On the 1 Billion Word Language Modeling Benchmark, the authors trained MoE models with 4, 32, 256, 1024, 4096, 32768, and 65536 experts, all matched at roughly 8M ops/timestep. The 4096-expert model reduced test perplexity by 24% relative to the previous best published model, while higher-compute variants with up to 4 billion parameters set new state-of-the-art perplexities at significantly lower compute than prior dense models. Computational efficiency on 16–32 Tesla K40 GPUs reached 0.74–1.56 TFLOPS/GPU.

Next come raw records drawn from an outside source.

Simulation summary

WNbCr2C3 (space group Cm, no. 8) was studied in DFT (r2SCAN) (remark: doubtful), where its density of states within about 0.4 eV of the Fermi level equals 0.619 states/eV per atom, its spin polarisation near the Fermi level equals 14.48 % and its largest spin moment on one atom equals 1.925 μB.

Within HISS+SOC, a neutral Te vacancy (site 1 of 3) in a sheet of Hf2PtSe3Te3 (27-atom cell) is found to have a computed widest gap near the Fermi level of 1.101 eV and a computed gap between filled and empty levels of 1.101 eV.

Li substituting for Pd (Li_Pd) in LaPd2Al3 (space group P6/mmm, no. 191) (1-in-12 replacement) was studied in DFT (r2SCAN), where its substitution energy equals 1.3 eV.

A neutral missing Ba atom (v_Ba) (9-fold site) in Ba6Au2Al (space group Fmmm, no. 69) (27 atoms per supercell) was studied in r²SCAN+SOC, where its density of states within about 0.4 eV of the Fermi level equals 0.863 states/eV per atom.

compound  symmetry  method  result  experimental value
Co4Cr2GeSi  P4/mmm  PBE  volume 11.5 Å³/atom  -
Co2V5B12  Immm  PBE  density 5.61 g/cm³; energy above competing phases -1 meV/atom; cohesive energy 6.57 eV/atom; states at Fermi level 0.40 per eV per atom  -
HfPbS3  Pnma  HSE06  theoretical band gap 2.16 eV  -
LiCsSi2  Fd-3m  HSE06  theoretical band gap 1.17 eV  -
SnZr2BaS6  Pmn21  r2SCAN  formation energy -1.67 eV/atom  -
Sr2Rb2Te3  I213  r2SCAN+rVV10  density 4.58 g/cm³; energy above competing phases 71 meV/atom; cohesive energy 3.47 eV/atom  -
Mn2KF7  C2/c  PBE  volume 15.8 Å³/atom  -
TiCr3S6  Cmc21  r2SCAN  volume 17.8 Å³/atom  -
Mn6FeIr3  Cmmm  r2SCAN  volume 13.5 Å³/atom  -
Sc2MnO4  Fd-3m  r2SCAN+U  formation energy -3.38 eV/atom  -
cubic Laves phase Fe2Np  -  r2SCAN  volume 15.7 Å³/atom  volume 15.19 Å³/atom (diffraction)
ZrI3  P63/mcm  r2SCAN+rVV10  volume 37.8 Å³/atom  volume 37.78 Å³/atom (diffraction)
With WC, we obtain for TaTi3C4 (Pm-3m) a density of states within about 0.4 eV of the Fermi energy of 0.264 states/eV per atom.

With DFT-PBEsol, we obtain for Li substituting for Pd in PdAl$_2$ (Fm$\bar{3}$m, No. 225) (1/8 substitution) a density of states within about 0.4 eV of the Fermi energy of 0.391 states/eV per atom.

With DFT (LDA), we obtain for Mn substituting for Cr (next to 8 Cr) in V$_3$Cr$_4$ (R$\bar{3}$, No. 148) (1/16 substitution) a density of states within about 0.4 eV of the Fermi energy of 0.803 states/eV per atom.

Calculations on Sb substituting for As (9-fold site) in SrRh$_6$As$_4$ (P$\bar{6}$m2, No. 187) (1/12 substitution) with DFT-PBEsol yield a density of states within about 0.4 eV of the Fermi energy of 0.481 states/eV per atom.

Calculations on CaCo6Sb4 (P-6m2) with DFT-PBEsol yield a density of states within about 0.4 eV of the Fermi energy of 0.824 states/eV per atom, a spin polarisation in the vicinity of the Fermi level of -5.94 % and a largest single-site spin moment (m$_{max}$) of 0.205 μB.

Calculations on Mn substituting for Fe in FePd$_2$Au (P4/mmm, No. 123) (1/8 substitution) with DFT-PBEsol yield a density of states within about 0.4 eV of the Fermi energy of 0.706 states/eV per atom, a spin polarisation in the vicinity of the Fermi level of -46.83 %, a total magnetization of the cell of 29.61 μB and a largest single-site spin moment (m$_{max}$) of 3.694 μB.

With DFT-r2SCAN, we obtain for P substituting for N (site 2 of 3) in Ti$_7$C$_2$N$_5$ (C2/m, No. 12) (P doping level: 20%) a density of states within about 0.4 eV of the Fermi energy of 0.397 states/eV per atom.

With DFT-r2SCAN, we obtain for Si substituting for Al in V$_6$MoAl (Amm2, No. 38) (1/4 substitution) a density of states within about 0.4 eV of the Fermi energy of 1.044 states/eV per atom.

Calculated properties

According to r2SCAN, marcasite sodium superoxide has a largest atomic moment of 0.31 μB, a magnetisation of 0.00 T and a lead of parallel spins over the best other order of -9 meV per magnetic atom.

According to r2SCAN+rVV10, Na2CaTa2O7 (I4/mmm) has a formation energy of -2.96 eV/atom.

At the r2SCAN+D4 level, SbTeI (antimony telluroiodide) (C2/m) shows a net magnetic moment of 0.00 μB/atom.

According to r2SCAN+rVV10, HfLa2N2Se2 (I4/mmm) has a net magnetic moment of 0.00 μB/atom.

According to r2SCAN+rVV10, CaZnOS (calcium zinc oxysulfide) (P63mc) has a volume of 17.1 Å³/atom.

At the r2SCAN+U+rVV10 level, MoFeCl4 (I4/m) shows a formation energy of -1.03 eV/atom.

At the r2SCAN level, NiCu3KO6 (R-3m) (remark: the magnetic order is undecided) shows a largest atomic moment of 0.41 μB, a magnetisation of 0.13 T, a size of the spin polarisation at Fermi level of 100 % and a lead of parallel spins over the best other order of 0.0 meV per magnetic atom.

At the r2SCAN level, NbBa3Sb5 (P63/mcm) shows a volume of 33.0 Å³/atom.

compound & system & method & remark & result \\
\hline
low-density a-InGaZnO$_4$ (ρ = 5.53 g/cm³) & O atom (bonded to 1 In and 2 Ga; 3.84 Å from the defect) at interstitial H (charge +1; as a hydroxyl; nearest metals Zn at 2.5 Å, Ga at 2.7 Å, In at 2.8 Å, Zn at 2.9 Å and Zn at 3.0 Å) & LAK on r²SCAN geometries & such values missed their lab check; a learned potential made the glass & quadrupole coupling C_Q of ¹⁷O 5.01 MHz \\
HF-induced splitting of InCl$_2$(H$_2$O)-NH$_2$ (InN model cluster) at its In–N bond under aqueous conditions & explicit solvation by 3 further H2O, 1 mol dm⁻³ etchant, mechanism in which the metal first coordinates the new ligand & ωB97M-V/SMD//B3LYP-D4 & this method missed its lab check; includes the metal's uptake of water; the metal may hold too few waters & electronic energy of the reactant complex relative to the separated reactants -104.1 kJ/mol; electronic energy of the first transition state relative to the separated reactants (In-F forms) -68.3 kJ/mol; electronic energy of the intermediate relative to the separated reactants (with the bond whole and a new group other than water on the metal) -110.5 kJ/mol; electronic energy of the second transition state relative to the separated reactants (In-N breaks) -47.0 kJ/mol; electronic energy of the product complex relative to the separated reactants -79.2 kJ/mol \\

On the 100 Billion Word Google News Corpus — roughly 100× larger than the 1 Billion Word set — they trained an MoE with 131,072 experts, totaling 137 billion parameters, and continued to see perplexity gains as capacity grew, indicating that MoE benefits keep compounding when training data is plentiful.

Machine translation

On WMT'14 En→Fr and En→De, MoE-augmented stacked LSTM encoders/decoders surpassed the previous Google Neural Machine Translation (GNMT) state-of-the-art BLEU scores while using less training compute. On a multilingual production translation system covering twelve language pairs simultaneously, a single MoE-augmented model improved BLEU on every pair compared to a dedicated GNMT model trained on each pair individually.

Impact

This paper is a foundational entry in the modern MoE literature. It established the recipe — sparse top-k gating, noise-based load balancing, expert sharding, soft balancing losses — that subsequent work built upon directly. It directly inspired GShard (2020), which scaled the same idea to Transformer encoders for multilingual translation, and Switch Transformer (2021), which simplified the gate to top-1 routing and scaled to over a trillion parameters. It also underpins GLaM, ST-MoE, Mixtral 8×7B, and the MoE backbones used in many frontier large language models. The "outrageously large" phrasing of the title turned out to be modest: by the early 2020s, MoE layers with hundreds of billions of parameters were routinely deployed in production language models, and the conditional-computation principle introduced here became a central tool for trading parameter count against per-token cost.

See also

• Multi-gate Mixture-of-Experts — task-conditioned MoE for multi-task learning.
• Attention Is All You Need — the Transformer architecture into which MoE layers were later inserted by GShard and Switch Transformer.
• Dropout: A Simple Way to Prevent Neural Networks from Overfitting — a related form of stochastic conditional computation.
• Language Models are Few-Shot Learners — large dense language model whose scaling MoE work aimed to surpass at lower cost.

References

• Shazeer, N., Mirhoseini, A., Maziarz, K., Davis, A., Le, Q., Hinton, G., & Dean, J. (2017). Outrageously Large Neural Networks: The Sparsely-Gated Mixture-of-Experts Layer. International Conference on Learning Representations (ICLR).
• Bengio, Y., Léonard, N., & Courville, A. (2013). Estimating or Propagating Gradients Through Stochastic Neurons for Conditional Computation.
• Eigen, D., Ranzato, M. A., & Sutskever, I. (2013). Learning Factored Representations in a Deep Mixture of Experts.
• Jacobs, R. A., Jordan, M. I., Nowlan, S. J., & Hinton, G. E. (1991). Adaptive Mixtures of Local Experts. Neural Computation, 3(1), 79–87.
• Jordan, M. I., & Jacobs, R. A. (1994). Hierarchical Mixtures of Experts and the EM Algorithm. Neural Computation, 6(2), 181–214.
• Lepikhin, D. et al. (2020). GShard: Scaling Giant Models with Conditional Computation and Automatic Sharding.
• Fedus, W., Zoph, B., & Shazeer, N. (2021). Switch Transformers: Scaling to Trillion Parameter Models with Simple and Efficient Sparsity.